On Fri, Aug 17, 2007 at 06:19:20AM +0300, Mindaugas R. wrote:

> David Holland <dholland+netbsd@eecs.harvard.edu> wrote:
> > There are, unfortunately, two problems with what you've got: (1) you
> > haven't validated the whole block, only the first byte, so copyout can
> > still fail... and (2) even if you do validate the whole block in
> > advance, the copyout call can still fail if another thread has
> > rearranged the memory map in the meantime.
> 
> As I wrote in the source:
> 	/*
> 	 * Copy the data to the user-space.  In this stage user can falsify
> 	 * the pointers, but it would be a violation, thus the result will
> 	 * not be checked, and memory will be freed.
> 	 */
> The intention is to check for invalid pointers, not violations. I am not sure
> if it is worth checking (1) point.

But it doesn't buy you anything. What it tells you is that the system call
might fail with EFAULT, or that it may work and not return EFAULT - but
that's always going to be the case!

The principle of least astonishment applies here. If copying the message out
fails, then you should return an error to the caller. Consider a message
queue that's being used to carry credit card transactions in an EPOS *
system. If copyout() fails and we don't return an error to the caller, then
we've just lost a transaction and there's absolutely no indication that
something has gone wrong. If it's a refund or a high value purchase then
that means trouble - all you can do is scratch your head and apologise.

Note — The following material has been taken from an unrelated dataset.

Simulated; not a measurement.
{"formula": "CsLu7S11", "space_group": "Cmce", "property": "relaxed structure and ground state", "method": {"name": "rev-vdW-DF2", "program": "VASP 6.6.1", "in_general": "The crystal is relaxed with density functional theory in VASP, a plane-wave PAW code, using rev-vdW-DF2, a nonlocal van der Waals functional, with spin. DFT starts from a learned potential's guess (PET-MAD or PET-OMat) where that lies near the starting structure, and from the starting structure too where the guess goes far. A few collinear magnetic orders are tried wherever a moment survives, and the relaxation keeps the starting symmetry unless such an order lowers it. All this is at 0 K, for perfectly ordered crystals, without zero-point energy, spin–orbit coupling or a Hubbard U. VASP gives the energies, forces and stresses, and our own optimiser moves the atoms and the cell, with the stress corrected for the finite cutoff."}, "values": {"volume_Å3_per_atom": 24.79, "density_g_per_cm3": 6.03, "formation_energy_eV_per_atom": -2.094, "band_gap_eV": 1.75, "least_direct_gap_eV": 1.84, "magnetic_order": "none"}, "structure": {"cell": {"a": 15.147, "b": 13.303, "c": 18.697}, "sites": [["Cs", "8f", 0, 0.0887, 0.0922], ["Lu", "8c", 0.25, 0.25, 0], ["Lu", "8d", 0.3763, 0, 0], ["Lu", "8f", 0, 0.0962, 0.6755], ["Lu", "16g", 0.127, 0.1742, 0.3271], ["Lu", "16g", 0.2432, 0.0798, 0.8411], ["S", "8e", 0.25, 0.2626, 0.25], ["S", "8f", 0, 0.0746, 0.4099], ["S", "8f", 0, 0.2369, 0.2458], ["S", "16g", 0.126, 0.1616, 0.5824], ["S", "16g", 0.1268, 0.1725, 0.9169], ["S", "16g", 0.1292, 0.0018, 0.7455], ["S", "16g", 0.2454, 0.0861, 0.4176]], "relaxed_in": "rev-vdW-DF2", "starting_structure": "a measured one from the Crystallography Open Database", "before_relaxation": {"space_group": "Cmce", "cell": {"a": 15.228, "b": 13.357, "c": 18.777}, "sites": [["Cs", "8f", 0, 0.0896, 0.0911], ["Lu", "8c", 0.25, 0.25, 0], ["Lu", "8d", 0.3768, 0, 0], ["Lu", "8f", 0, 0.0969, 0.6758], ["Lu", "16g", 0.1271, 0.1743, 0.3265], ["Lu", "16g", 0.2432, 0.0795, 0.8411], ["S", "8e", 0.25, 0.2638, 0.25], ["S", "8f", 0, 0.0742, 0.4089], ["S", "8f", 0, 0.2363, 0.246], ["S", "16g", 0.1264, 0.1603, 0.5821], ["S", "16g", 0.1277, 0.1727, 0.9165], ["S", "16g", 0.1295, 0.0023, 0.7449], ["S", "16g", 0.2438, 0.0862, 0.4177]]}}, "measured": ["Measured at an unlisted temperature: a = 15.228 Å, b = 13.357 Å and c = 18.777 Å (Lin et al., Inorganic Chemistry, 2012; COD 4328906). The relaxed volume is 1.4% smaller. In the measured cell, the relaxed fractional coordinates put every atom within 0.03 Å of its measured place."], "notes_on_the_results": {"notes": ["Relaxed CsLu₇S₁₁: space group Cmce, 76 atoms in the primitive cell, 24.79 Å³ per atom, 6.03 g/cm³", "Neighbours: Cs has 11 S at 3.48 to 3.97 Å. Lu1, Lu2, Lu3, Lu4 and Lu5 have 6 S at 2.58 to 2.80 Å [LuS₆ octahedron, angles 83 to 99°]. S1 has 4 Lu (2 at 2.63 and 2 at 2.70 Å). S2 has 5 Lu (2 at 2.71, 1 at 2.78 and 2 at 2.80 Å). S3 has 3 Lu (1 at 2.58 and 2 at 2.59 Å) and 1 Cs at 3.48 Å. S4, S6 and S7 have 4 Lu at 2.64 to 2.73 Å and 1 Cs at 3.81 to 3.86 Å. S5 has 3 Lu (1 at 2.58 and 2 at 2.64 Å) and 2 Cs at 3.96 and 3.97 Å. The shortest Lu–Lu distance is 3.41 Å.", "Formation energy: −2.094 eV per atom, from bcc Cs (space group Im-3m), hcp Lu (space group P6_3/mmc) and orthorhombic S₈ (space group Fddd).", "Magnetism: no moments survive from a start with parallel spins.", "Band gap (rev-vdW-DF2): 1.75 eV, indirect, from Γ to the zone-boundary point k = (1, 0, 0). The least direct gap is 1.84 eV, at the zone-boundary point k = (1, 0, 0). Here k is in the reciprocal axes of the conventional cell."]}, "run_times": {"this_calculation": ["The learned potential PET-MAD, first guess at the structure, which DFT may not use (76 atoms): 10 s on 4 vCPUs (Intel Xeon).", "VASP, rev-vdW-DF2 single point, 2 runs (76 atoms): 51 min (4 k-points, spin-polarised, light settings) and 95 min (16 k-points) on 32 vCPUs (Intel Xeon).", "The learned potential PET-OMat, finite-difference Hessian to precondition DFT's relaxation (76 atoms): 16 s on 4 vCPUs (Intel Xeon).", "VASP, rev-vdW-DF2 relaxation (76 atoms, 4 k-points, 5 steps): 4.1 h on 32 vCPUs (Intel Xeon).", "VASP, rev-vdW-DF2 single point with band energies (76 atoms, 8 k-points, bands at 20 k-points): 2.7 h on 32 vCPUs (Intel Xeon).", "Together these used 296 vCPU-hours."]}}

I can think of a few options:

o Hold the entire message queue locked while copying out the message. That
  sucks, but if the copyout() fails we can leave the message there.

o Have a receiver lock on the queue and hold it while copying out. Again
  that's not nice, but it means messages could still be pushed onto the
  queue while you're copying out.

o If POSIX does not dictate a strict order for messages pushed onto and
  popped off the queue, then if the copyout fails we can re-enqueue the
  message at an advantageous spot (so it gets taken off the queue by
  another receiver sooner rather than later).

Andrew

* This is one area where SCO OpenServer still seems to be quite popular.
It would be interesting to see how well our emulation works given recent
events!